I couldn't sleep last night not at all. Ok. I haven't been able to get a good nights sleep for a while. Stress is piling on. Dragons change of career, a possible move, winter time home school. Now I am designing my brothers wedding. I think we are up to 15 outfits now. You see, it is to be a themed wedding. Not something you can go down to the local bridal shop and buy for. They don't want it to look cheep and cheesy. Going for an authentic historical feel to the whole thing. The want to step into the pages of a story book.
A little bit of pressure here? Maybe? I am very good at sewing for small children! I can make a child's dress that will make you say WOW. But fitting an adult is a little harder. I will be working with silk, leather, linen, wool, velvet and upholstery fabrics. Making his girls dreams come true. At no small expense! If I were getting paid for this, I could easily have a profit margin over $10,000. Aren't I a loving sister?

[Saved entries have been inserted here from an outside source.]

Surrogate-model predictions for real and hypothetical materials.

[ML-r²SCAN] crystalline Ta3NbC4 gate on a-ZrO2 (remark: a learned potential made the glass): ideal work of separation with unrelaxed surfaces = 2.01 J/m2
compound	theory	remark	Schottky barrier to the conduction band [eV]
P63/mmc AuSn(10-11) on top of R3m GeTe(11-20)	ML-r²SCAN+rVV10 with HSE06 band edges	this method failed a lab check	0.62
Pnma MoGe2(101) on top of Fm-3m Li3Sb(100)	ML-r²SCAN+rVV10 with HSE06 band edges	this method failed a lab check	0.79
P63/mcm Mn5Ge3(0001) on top of R-3m GeSb2Te4(0001)	ML-r²SCAN+rVV10 with HSE06 band edges	this method failed a lab check	-0.05
Fm-3m Ca(100) on top of Ima2 Ba2In2O5(100)	ML-r²SCAN+rVV10 with HSE06 band edges	this method failed a lab check	-0.28
P4/mmm CoPt(100) on top of R-3m Ba3V2O8(01-15)	ML-r²SCAN+rVV10 with HSE06 band edges	this method failed a lab check	1.11
P42/mnm CoGa3(001) on top of F-43m GaSb(110), coincidence cell 3	ML-r²SCAN+rVV10 with HSE06 band edges	this method failed a lab check	0.60
C2/m Pt3Si(10-1) on top of P4mm PbTiO3(100)	ML-r²SCAN+rVV10 with HSE06 band edges	this method failed a lab check	0.81
I4/mmm Pt2Si(112) on top of Fm-3m ZrO2(110)	ML-r²SCAN+rVV10 with HSE06 band edges	this method failed a lab check	1.75
P63/mmc Cr2AlC(0001) on Pnma Ca2Sn(100)	ML-r²SCAN+rVV10 with HSE06 band edges	this method failed a lab check	0.07
Fd-3m LaMg2(100) on top of Pnma Ca3AsN(100)	ML-r²SCAN+rVV10 with HSE06 band edges	this method failed a lab check	0.58
P-6m2 MoP(10-11) on R-3m GeSb2Te4(0001)	ML-r²SCAN+rVV10 with HSE06 band edges	this method failed a lab check	-0.03
Fm-3m Ca(111) on P4/nmm BaHCl(001)	ML-r²SCAN+rVV10 with HSE06 band edges	this method failed a lab check	0.41
Pnma Pd3B(010) on top of C2/m Lu2Si2O7(010), coincidence cell 2	ML-r²SCAN+rVV10 with HSE06 band edges	this method failed a lab check	3.41
P4/mmm MnPt(110) on top of R-3m LiRhO2(0001)	ML-r²SCAN+rVV10 with HSE06 band edges	this method failed a lab check	1.59
P-6m2 MoC(10-10) on F-43m GaP(111)B, fit 2	ML-r²SCAN+rVV10 with HSE06 band edges	this method failed a lab check	1.26
Fm-3m Cu(111) on P21/c TaON(100)	ML-r²SCAN+rVV10 with HSE06 band edges	this method failed a lab check	0.35
R-3m Bi3Se4(0001) on top of Cc Cu2SiS3(010)	ML-r²SCAN+rVV10 with HSE06 band edges	this method failed a lab check	1.53
P63/mmc PtSn(10-10) on top of I-42d CuBSe2(110)	ML-r²SCAN+rVV10 with HSE06 band edges	this method failed a lab check	1.51
P4/mmm TiAl(110) on top of Fm-3m K2Te(110), coincidence cell 2	ML-r²SCAN+rVV10 with HSE06 band edges	this method failed a lab check	0.48
Fddd TiSi2(010) on top of I-42d AgAlTe2(110)	ML-r²SCAN+rVV10 with HSE06 band edges	this method failed a lab check	1.03
I4/mmm WSi2(101) on top of F-43m AgI(111)B	ML-r²SCAN+rVV10 with HSE06 band edges	this method failed a lab check	1.17
P63/mmc Zr(0001) on top of R-3m Bi2Te3(0001)	ML-r²SCAN+rVV10 with HSE06 band edges	this method failed a lab check	-0.60
P4/mmm NbIr(110) on top of Fm-3m YN(100)	ML-r²SCAN+rVV10 with HSE06 band edges	this method failed a lab check	-0.16
Cmcm ScGe2(021) on top of P-4m2 AlInP2(100) [zincblende (110)]	ML-r²SCAN+rVV10 with HSE06 band edges	this method failed a lab check	0.89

Neural-network predictions

According to ML-r2SCAN, the (100) surface of YZnO2I (I212121) has a surface formation energy of 0.59 J m⁻².
According to ML-r2SCAN, dicalcium germanate (P2₁/c) has an average linear thermal expansion coefficient at 300 K of 11.4 10⁻⁶/K.
At the ML-r²SCAN+U level, Be₁₉CrO₂₀ (P4̄m2) (remark: without LO-TO splitting) shows a highest-frequency Γ mode without LO–TO splitting of 1030 cm^-1.
At the ML-r2SCAN level, Mg₄BaS₅ (Cmc2₁) shows a bulk modulus B of 51.3 GPa.
According to ML-r²SCAN with HSE06 band edges, interstitial Li in Sn7GeO16 (Immm) (remark: further charges may be stable) has a (+/0) defect level above the top of the valence band of 2.79 eV.
According to ML-r²SCAN+rVV10, a-Zr₀.₃₇Ge₀.₃₇Zn₀.₂₆O₁.₇₄ (remark: a learned potential made the glass) has a mass density of 5.05 g/cm3.
According to ML-PBEsol, γ2-Zn₃Au(211) has a surface formation energy of 0.95 J m⁻².
At the ML-r2SCAN level, CaFeCl (Imma) shows a formation energy from the elements of -1.05 eV atom⁻¹.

ML-r2SCAN gives YZr₂PbC₂ [P6₃/mmc, no. 194] a reflectance at 633 nm of 49 %.

ML-r2SCAN predicts that ZrBi₂ [Cmcm, no. 63] has a reflectance at 633 nm of 57 %.

ML-r2SCAN gives La₄Ti [I4/m, no. 87] a reflectance at 633 nm of 68 %.

ML-r2SCAN predicts that HoMgGa4Rh [I4mm] has a reflectance at 633 nm of 60 %.

ML-r2SCAN predicts that LaCu₂Pd [R-3m, no. 166] has a reflectance at 633 nm of 54 %.

ML-r2SCAN predicts that MgFe2As2 [I4/mmm] has a reflectance at 633 nm of 50 %.

ML-r2SCAN predicts that CaZn₆Ga₄ [P-6m2, no. 187] has a reflectance at 633 nm of 73 %.

ML-r2SCAN gives Sc6SnC2S3 [P4/nmm] a reflectance at 633 nm of 39 %.

ML-r2SCAN gives AuCo₄Cu [P-6m2, no. 187] a reflectance at 633 nm of 66 %.

ML-r2SCAN gives F₂Pt₅Rh₅ [Cmcm, no. 63] a reflectance at 633 nm of 71 %.

ML-r2SCAN predicts that La6Ag2Zn [P-3m1] has a reflectance at 633 nm of 66 %.

ML-r2SCAN predicts that LaCuAg6 [P4/mmm] has a reflectance at 633 nm of 71 %.

ML-r2SCAN predicts that CaLaZnNi₄Ag₄ [Cc, no. 9] has a reflectance at 633 nm of 59 %.

ML-r2SCAN predicts that ZrSn3 [Cmcm] has a reflectance at 633 nm of 61 %.

ML-r2SCAN gives Sc₅PtS₄ [P4/mmm, no. 123] a reflectance at 633 nm of 55 %.

ML-r2SCAN predicts that MnNi₂Rh [P4/mmm, no. 123] has a reflectance at 633 nm of 58 %.

ML-r2SCAN predicts that CeAu₄Zn₂ [I4/mmm, no. 139] has a reflectance at 633 nm of 62 %.

ML-r2SCAN predicts that Y₂Pd₄GaIn [P4/mmm, no. 123] has a reflectance at 633 nm of 64 %.

ML-r2SCAN predicts that Y₄BTe₃ [Cmmm, no. 65] has a reflectance at 633 nm of 30 %.

ML-r2SCAN predicts that Ca5Pd6In [Immm] has a reflectance at 633 nm of 70 %.

ML-r2SCAN gives HfSnAs₂ [P-6m2, no. 187] a reflectance at 633 nm of 52 %.

ML-r2SCAN gives NbCu₃ [Pm-3m, no. 221] a reflectance at 633 nm of 57 %.

ML-r2SCAN gives SrBa₅ [Cm, no. 8] a reflectance at 633 nm of 62 %.

ML-r²SCAN+rVV10 gives Ba₁₄Ga₃Cu₆Pt₂ [R-3m, no. 166] a reflectance at 633 nm of 50 %.

ML-r2SCAN gives Hf₄Zn [I4/mmm, no. 139] a reflectance at 633 nm of 52 %.

ML-r2SCAN gives Ca₃Ru₄Sn₄ [I-43m, no. 217] a reflectance at 633 nm of 44 %.

ML-r2SCAN predicts that Mg8NiIr2 [C2/m] has a reflectance at 633 nm of 60 %.

ML-r2SCAN predicts that Ga5Fe10Sn3Te2 [Immm] has a reflectance at 633 nm of 53 %.

ML-r²SCAN+rVV10 predicts that Ag₂BiAu₃ [Cmcm, no. 63] has a reflectance at 633 nm of 69 %.

ML-r2SCAN gives ZnCo₄ [P4/nmm, no. 129] a reflectance at 633 nm of 63 %.

ML-r2SCAN predicts that Mg₅Ni₄Ir [P4/mmm, no. 123] has a reflectance at 633 nm of 64 %.

ML-r2SCAN gives Al₁₈Zn₂Ir₃Au [Pm-3, no. 200] a reflectance at 633 nm of 59 %.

# Properties predicted by machine learning for known or invented materials (not simulated directly)

crystal  symmetry  case  functional  E_vac − E_VBM [eV]
Bi2Gd2O11Ta2 (40-1)  No. 5  from the bulk band edges  ML-HSE06  7.15
CaFe3O5 (130)  No. 63  from the bulk band edges  ML-HSE06  4.22
BiLi5Na3Nb3O10 (11-20)  No. 161  from the bulk band edges  ML-HSE06  3.28
BaBr6NaSc (0001)  No. 163  from the bulk band edges  ML-HSE06  8.28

Estimates from a network trained on simulations for real and hypothetical materials

When iron-yttrium-phosphorus metallic glass (71 at.% Fe, 24 at.% Y and 5 at.% P) is calculated with ML-r²SCAN (remark: a learned potential made the glass), the per-atom formation energy is 0.01 eV per atom.
When a neutral antimony-site vacancy ($\mathrm{V_{Sb}}$) in orthorhombic NiSb$_3$O$_6$ [Pbam] (μ_Sb at the Sb-rich limit) is calculated with ML-r²SCAN+U, the formation energy E$_f$ is 4.07 eV.
When the orthorhombic KLaNb$_2$O$_7$ (001) surface [Amm2] (from the bulk band edges) is calculated with ML-HSE, the VBM depth below vacuum is 5.81 eV.
We ran ML-r²SCAN+rVV10 on Sc3BeTl3Hg2Br18 [P-1] and found that its hole eff. mass is 3.4 m₀.
When Ba2FeTeO6 [I4/mmm] is calculated with ML-r²SCAN+U and HSE06, the static dielectric constant is 17.3.
We ran an ML model of a dielectric-dependent hybrid+SOC on La0.5Bi0.5Al0.25Sc0.75O3/La0.5Bi0.5ScO3 on YLuO3(001) (remark: this method failed a lab check) and found that its ΔE$_v$ (La$_{0.5}$Bi$_{0.5}$Al$_{0.25}$Sc$_{0.75}$O$_3$ relative to La$_{0.5}$Bi$_{0.5}$ScO$_3$) is -0.04 eV.
We ran ML-r²SCAN+rVV10 on amorphous N44Zr29Te15Sb12 oxide (remark: a learned potential made the glass) and found that its per-atom formation energy is -2.00 eV per atom.
When BaTa6O16 [Cm] is calculated with ML-r²SCANh, the high-frequency dielectric constant is 4.64.
We ran ML-HSE on a-Si$_{18.6}$Nb$_{10.4}$Al$_{8.2}$O$_{37.7}$N$_{25.1}$ (remark: a learned potential made the glass) and found that its predicted band gap including tail states is 3.08 eV.
When aluminum(111) on top of zircon-type yttrium orthovanadate (100) is calculated with ML-r²SCAN+rVV10 with HSE06 band edges, the n-type Schottky barrier is 0.24 eV.
When an aluminum substitutional on tin ($\mathrm{Al_{Sn}}$) in suredaite (PbSnS$_3$) (in the growth environment that most promotes this defect) is calculated with ML-r²SCAN+rVV10 with HSE06 band edges (remark: further charges may be stable), the energy of defect formation with the Fermi level at the gap centre is 0.54 eV.
We ran ML-r²SCAN+rVV10 on amorphous P8Zr92 (remark: a learned potential made the glass) and found that its modulus of elasticity in tension is 78 GPa.
When the K$_{0.5}$Na$_{0.5}$Nb$_{0.5}$Sb$_{0.5}$O$_3$/K$_{0.5}$Na$_{0.5}$SbO$_3$ interface, strained to SrSnO$_3$ (001) is calculated with an ML model of a dielectric-dependent hybrid+SOC (remark: this method failed a lab check), the ΔE$_c$ (K$_{0.5}$Na$_{0.5}$SbO$_3$ relative to K$_{0.5}$Na$_{0.5}$Nb$_{0.5}$Sb$_{0.5}$O$_3$) is -2.44 eV.
We ran ML-r²SCAN on crystalline CrNb on amorphous HfSiO4 (remark: a learned potential made the glass) and found that its work of separation W$_{sep}$ without relaxation is 2.36 J/m2.
When a-Sn-Si-Mg-In-O (cation ratio Sn:Si:Mg:In = 58:26:10:6) is calculated with ML-r²SCAN+rVV10 (remark: a learned potential made the glass), the per-atom formation energy is -2.13 eV per atom.
When hexagonal Hf$_3$Al$_2$Au$_3$ [P$\bar{6}$2m] is calculated with ML-r²SCAN, the E$_{form}$ is -0.53 eV per atom.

A little stress there? You think?
Yep, it is stressful being a dream maker.
In the middle of the night, in dream land, I keep having ideas. A question will pop into my head and I have to have the answer right then. I head over to folkwear patterns or pattern review, do an internet search for a doublet or bracers. Research fabrics or the thickness of that leather hide. Will my machine sew that? What will that look like? Is that authentic? How should I dress the men? What about shoes?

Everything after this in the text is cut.